TASK INSTRUCTIONS -
In the forum thread about matching a log file, which module does the poster say they are using to parse it?

EXCERPT TO READ -
== == ==

Problem matching in log file

22 views
Skip to first unread message

kio...@gmail.com

unread,
May 15, 2015, 1:50:03 PM5/15/15
to modgr...@googlegroups.com
Hi,

I'm using modgrammar to parse some log file (log4j), my idea is use the grammar to get the parts I'm interested and ignore the rest.

The log file lines look like:
2015-05-14 18:05:35,280 (key:value some nested info) DEBUG Category:371 - Information

The problem is that the last part (the "Information") could have more than one line of information. Normally is some text + xml

For example:
2015-05-14 18:05:35,280 (key:value some nested info) DEBUG Category:371 - Only one line
2015-05-14 18:05:36,280 (key:value some nested info) DEBUG Category:371 - Multi line <node>
    <subnode>some text</subnode>
</node>
2015-05-14 18:05:37,280 (key:value some nested info) DEBUG Category:371 - Other one liner

My grammars are:
grammar_whitespace_mode = 'explicit'

class YYYYMMDD(Grammar):
    #date
    grammar = (WORD('[0-9]', min=4, max=4), L('-'), WORD('[0-9]', min=2, max=2), L('-'),
               WORD('[0-9]', min=2, max=2))

class HHMMSSsss(Grammar): 
    #time
    grammar = (WORD('[0-9]', min=2, max=2), L(':'), WORD('[0-9]', min=2, max=2), L(':'),
               WORD('[0-9]', min=2, max=2), L(','), WORD('[0-9]', min=1, max=3))

class LogDate(Grammar):
    # YYYY-MM-DD ' ' HH:MM:SS.sss
    grammar = (YYYYMMDD, L(' '), HHMMSSsss)

class LogMDC(Grammar):
    #key:value
    grammar = (WORD('a-zA-Z0-9_\-'), L(':'), REPEAT(ANY, min=0, greedy=False))

class LogNDC(Grammar):
    grammar = (REPEAT(ANY_EXCEPT(' '), min=1))

class LogLevel(Grammar):
    grammar = (L('FATAL') | L('ERROR') | L('WARN') | L('INFO') | L('DEBUG') | L('TRACE'))

class LogCategory(Grammar):
    grammar = (WORD('[a-zA-Z0-9_\-\.]', min=1))

class LogLineNumber(Grammar):
    grammar = (WORD('[0-9]', min=1))

== == ==

SOURCE MATERIAL -
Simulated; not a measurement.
{"formula": "Tb3Co2Ge4", "space_group": "C2/m", "property": "plasma frequency and Fermi velocity", "method": {"name": "r²SCAN", "program": "Our DFT code and BoltzTraP2 26.3.1", "known_error": "In our tests on 28 metals, its plasma frequencies missed the measured ones by 13% in the median and were mostly too high, most of all in the magnets Fe and FeSn, at 1.7 and 2.6 times the measured."}, "notes": ["BoltzTraP2 interpolated the bands from 2528 irreducible k-points. The sums over the Fermi surface are at 300 K, without spin–orbit coupling, averaged over magnetic domains. The plasma frequency is Drude's, unscreened. All electrons are taken to have one mean free path λ, which isn't calculated. Correlations that make electrons heavier are left out.", "These are the figures of the magnetic order that is given, and can change much with that order.", "The remaining notes are on the crystal's structure and ground state.", "Tb is calculated as trivalent, with its 4f electrons held in the core, so their moment and levels are left out. Its PAW file is pslibrary's, regenerated with an added f projector that was set by agreement with VASP.", "r²SCAN puts the magnetic metals Cr, Fe and Co too low in energy beside many of their compounds, so one that has been made can seem unstable, most of all where that element is among its competing phases.", "A non-collinear magnetic order, of which none was calculated, may be lower.", "r²SCAN can give a metal moments that are too large, or that the real one lacks, and can choose the wrong order."], "structure": {"cell": {"a": 10.646, "b": 4.16, "c": 8.059, "beta": 107.89}, "sites": [["Tb", "2a", 0, 0, 0], ["Tb", "4i", 0.3752, 0, 0.3089], ["Co", "4i", 0.3105, 0, 0.6339], ["Ge", "4i", 0.0981, 0, 0.3999], ["Ge", "4i", 0.2898, 0, 0.9209]], "relaxed_in": "r²SCAN", "starting_structure": "a calculated one from the Materials Project"}, "values": {"plasma_frequency_eV": 2.17, "rms_fermi_velocity_1e5_m_per_s": 2.74, "resistivity_times_mean_free_path_1e-16_ohm_m2": 31.2, "lowest_plasma_frequency_eV": 1.67, "highest_plasma_frequency_eV": 2.53, "resistivity_times_mean_free_path_along_best_axis_1e-16_ohm_m2": 24.0, "resistivity_times_mean_free_path_along_worst_axis_1e-16_ohm_m2": 48.3}, "ground_state": {"method": "r²SCAN", "program": "our DFT code", "energy_above_hull_meV_per_atom": 16, "magnetic_order_without_4f_moments": "antiferromagnetic"}, "notes_on_the_results": {"notes": ["The plasma frequency is 2.53 eV at 17° from a, 2.21 along b and 1.67 at 17° from the normal to the ab plane, with a root mean square of 2.17. On their own k-mesh, these sums have 0.45 states per eV and atom at the Fermi level.", "The resistivity times λ is 24.0 × 10⁻¹⁶ Ω m² at 16° from a, 29.7 along b and 48.3 at 16° from the normal to the ab plane, with a harmonic mean of 31.2."]}, "run_times": {"this_property": ["Our DFT code, r²SCAN single point with band energies, 12 runs (18 atoms, 270 k-points, spin-polarised): from 81 s (bands at 122 k-points) to 3.4 min (bands at 320 k-points) on 16 vCPUs (AMD EPYC), summing to 24 min.", "BoltzTraP2, band interpolation and Boltzmann transport, 4 runs (18 atoms, 14 bands): from 4 s (122 irreducible k-points) to 35 s (2,528 irreducible k-points) on 4 vCPUs (AMD EPYC), summing to 49 s.", "Together these used 6.5 vCPU-hours."]}}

== == ==

SOLUTION FOR THIS PROBLEM -
modgrammar